#FOMCMeeting On June 17-18, 2025, the Federal Open Market Committee of the U.S. Federal Reserve held its regular two-day meeting to assess the current economic situation and decide on the path of interest rates. This session was marked by several external and internal factors that influenced monetary policy makers' deliberations:
Conditions of the U.S. economy before the meeting
Data from May showed a slowdown in retail sales and industrial production, raising concerns about a decline in economic growth and potentially entering a mild recession, while the unemployment rate remained low at around 3.5%, providing partial support for domestic demand.
Geopolitical tensions and their impact on monetary policy
The period leading up to the meeting saw rising tensions between Israel and Iran, which temporarily pushed oil prices higher and brought back to the forefront the risks of imported inflation, a major concern for participants in the FOMC meeting.
Expectations before the interest rate decision
Analysts reached a consensus that the interest rate would remain unchanged in the range of 4.25–4.50%, with a likelihood of reducing the number of expected rate cuts for 2025 in the accompanying 'dot plot' of the economic projections summary, in light of increasing risks to inflation and growth.
Meeting outcomes and press announcement
On June 18, the committee announced that it would keep the interest rate unchanged, with a slight modification in the statement emphasizing 'the need to monitor the impact of tariffs and geopolitical tensions on inflationary conditions.' It stressed that any future policy change would be driven by new economic data.
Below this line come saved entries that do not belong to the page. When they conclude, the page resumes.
Learned estimates of DFT results for possibly hypothetical materials (not simulated directly).

compound; space group; functional; bulk modulus B0 [GPa]
Au2 La1 Y1; Amm2, orthorhombic; ML-r2SCAN; 78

Er2Ag2Sb (space group P4/mbm, tetragonal)
functional: ML-DFT (r2SCAN)
absorptive part ε_2 of the interband dielectric function averaged from 800 to 2500 nm: 28.8

SrAgAuMg (space group R3m, rhombohedral)
functional: ML-DFT (r2SCAN)
absorptive part ε_2 of the interband dielectric function averaged from 800 to 2500 nm: 24.3

Cu7Mg (space group Fm-3m, cubic)
functional: ML-DFT (r2SCAN)
absorptive part ε_2 of the interband dielectric function averaged from 800 to 2500 nm: 9.3

Pr3Ti12Ni14Bi3 (space group C2, monoclinic)
functional: ML-DFT (r2SCAN)
absorptive part ε_2 of the interband dielectric function averaged from 800 to 2500 nm: 39.8

Au2Pd (space group P-3m1)
functional: ML-DFT (r2SCAN)
absorptive part ε_2 of the interband dielectric function averaged from 800 to 2500 nm: 24.6

Pt8Se3OTe3 (space group R-3m, rhombohedral)
functional: ML-DFT (r2SCAN)
absorptive part ε_2 of the interband dielectric function averaged from 800 to 2500 nm: 36.5

La12Zn3In12Co2Au10 (space group P-4m2, tetragonal)
functional: ML-DFT (r2SCAN)
absorptive part ε_2 of the interband dielectric function averaged from 800 to 2500 nm: 40.2

LaCu2Ge2 (space group P4/nmm, tetragonal)
functional: ML-DFT (r2SCAN)
absorptive part ε_2 of the interband dielectric function averaged from 800 to 2500 nm: 26.6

Approximate values from a learned model for real and hypothetical materials (not first-principles results).

- junction between In0.75Ga0.25P and In0.25Ga0.75As0.75Sb0.25 grown on InP(001): ML-HSE06+SOC (remark: this method failed a lab check) conduction band offset (In0.25Ga0.75As0.75Sb0.25 relative to In0.75Ga0.25P) -0.20 eV
- Ge4O3S(001) surface (space group #13), from the bulk band edges: ML-r²SCAN+rVV10 ionization energy 5.15 eV
- ScLaB2O6 (space group #2): ML-HSE06 estimated band gap 6.49 eV
- Cu2Zn2TlK2F13 (space group #115): ML-r2SCAN effective hole mass 5.1 m_e
- Zr2PbO(010) surface (space group #15): ML-r2SCAN surface formation energy 0.95 J m⁻²
- rubidium cadmium fluoride (space group #62), europium-on-cadmium substitution (Eu(Cd)): ML-DD-RSH-CAM (remark: further charges may be stable) trap level Et − Ev (0/+1) 5.73 eV
- BeGeN2 (space group #26), hydrogen interstitial (H(i)): an ML model of the study of a defect (r²SCAN, against HSE06's band edges) (remark: further charges may be stable) defect formation energy at mid-gap under the most favorable growth conditions 2.10 eV
- amorphous Li–Al–Ti–O (27.4 at.% Li, 16.4 at.% Al, 6 at.% Ti and 50.2 at.% O): ML-r²SCAN+rVV10 (remark: a learned potential made the glass) energy of formation -2.86 eV/atom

crystal & theory & remark & CBM of the second layer relative to the first layer [eV] \\
\hline
Zn₀.₁₂₅Cd₀.₁₈₇₅Mg₀.₆₈₇₅Se/Hg₀.₂₅Zn₀.₆₂₅Cd₀.₁₂₅S₀.₅Te₀.₅ heterojunction, (001) orientation, at the in-plane lattice constant of MgS₀.₁₂₅Te₀.₈₇₅ & ML-HSE06 with spin–orbit coupling & this method failed a lab check & -0.6 \\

{"formula": "Si₁₁H₁₂FIN₄O₃", "sg": "P1", "xc": "ML-r2SCAN+rVV10 shifted to the HSE06 gap", "static index of refraction (electronic only)": 1.85}
{"formula": "Ca₅Cu₂Ge", "sg": "I4/mcm", "xc": "ML-r2SCAN meta-GGA", "Debye-averaged speed of sound [km/s]": 2.75}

# Predictions of a model fitted to DFT for real and hypothetical materials (not first-principles results)

orthorhombic Mg3TaO5 (magnesium tantalum oxide) in Pmma / ML-r2SCANh / formation enthalpy: -2.94 eV/atom
tetragonal PH6Se12F7 in P42mc / ML-r2SCAN+rVV10 / effective mass of a hole (m*h): 1.92 m₀
AgPd3S4 in Pm-3n, (211) surface / ML-RPBE / *CO adsorption energy ΔE from RPBE: -0.89 eV
monoclinic Rb2Hg2S3 (rubidium mercury sulfide) in C2/m, neutral S-site vacancy, S-rich regime / ML-r2SCAN+rVV10 / energy of formation: 1.32 eV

Approximate values from a learned model for known or invented materials

BaO7P2Sn in P21/c, no. 14; ML-r²SCAN+U; G 22 GPa
Ti4Cu4Hg in I4/mmm; ML-DFT (r2SCAN); G 53 GPa
Hg2O2·8H2O in C2/c, no. 15; ML-r²SCAN+rVV10; G 11 GPa
MgO6V2 in P43212, no. 96; ML-r²SCAN+U; G 32 GPa
Ni13Sb2 in C2/m, no. 12; ML-r²SCAN+rVV10; G 78 GPa
Cu3NaS8 in R-3, no. 148; ML-r²SCAN+rVV10; G 31 GPa
La5O12Y3 in P1, no. 1; ML-DFT (r2SCAN); G 49 GPa
Ba3F2Ga2O5 in I4/mmm, no. 139; ML-DFT (r2SCAN); G 47 GPa
BInNi2Ru in P4/mmm, no. 123; ML-DFT (r2SCAN); G 86 GPa
KO3V in Pmn21, no. 31; ML-DFT (r2SCAN); G 14 GPa
LaMg2Sn3 in Cmmm, no. 65; ML-DFT (r2SCAN); G 20 GPa
C21Cu3Pt53 in P63mc, no. 186; ML-DFT (r2SCAN); G 59 GPa
Ni4ZnP3 in R3m; ML-DFT (r2SCAN); G 50 GPa
LiRaCa2Sc2LaAs2O5 in Cmme; ML-DFT (r2SCAN); G 53 GPa
B6Co5Ti7 in P6/mmm, no. 191; ML-DFT (r2SCAN); G 135 GPa
Co4H5Sc in I4/m, no. 87; ML-DFT (PBEsol); G 94 GPa
MnPtCu2 in I-4m2; ML-DFT (r2SCAN); G 65 GPa
Fe3Ni4Pd2V in I4/mmm, no. 139; ML-DFT (r2SCAN); G 80 GPa
FrCu2IH2 in P21/m; ML-r²SCAN+rVV10; G 7 GPa
FeO6RuSr in P312, no. 149; ML-r²SCAN+U; G 45 GPa
CuMnPd6 in Fm-3m, no. 225; ML-DFT (r2SCAN); G 51 GPa
Ca4NPd2 in I4/mmm, no. 139; ML-DFT (r2SCAN); G 28 GPa
As6Fe2O24SnTi3 in P1, no. 1; ML-r²SCAN+U; G 44 GPa
As4Ba3Sn4 in C2/m, no. 12; ML-DFT (r2SCAN); G 18 GPa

Federal Reserve's forward guidance and tone
In the press conference, the Federal Reserve Chairman indicated that the committee intends to adopt a 'wait-and-see approach' to assess the effects of trade policies and actual price data, hinting that the first interest rate cut may be delayed until after September instead of mid-year as previously expected.
Reactions from financial markets
Immediately after the decision was announced, U.S. Treasury futures experienced slight volatility, while the S&P 500 index rose by 0.8% driven by the committee's reaffirmation of support for growth. In the currency market, the U.S. dollar rose by about 0.5% against a basket of major currencies.
Medium-term outlook
This meeting reaffirms the Federal Reserve's commitment to its dual mandate of maintaining price stability and supporting employment levels, but it also reflects concerns about external shocks to the U.S. economy, with decision-makers prepared to reconsider policy if growth conditions deteriorate or inflation pressures persist at a faster pace than expected.
In conclusion, the June 2025 FOMC meeting embodied a delicate balance between inflationary concerns and potential weak growth, with a clear message that the path of interest rates will remain linked to actual economic data and developments in global markets.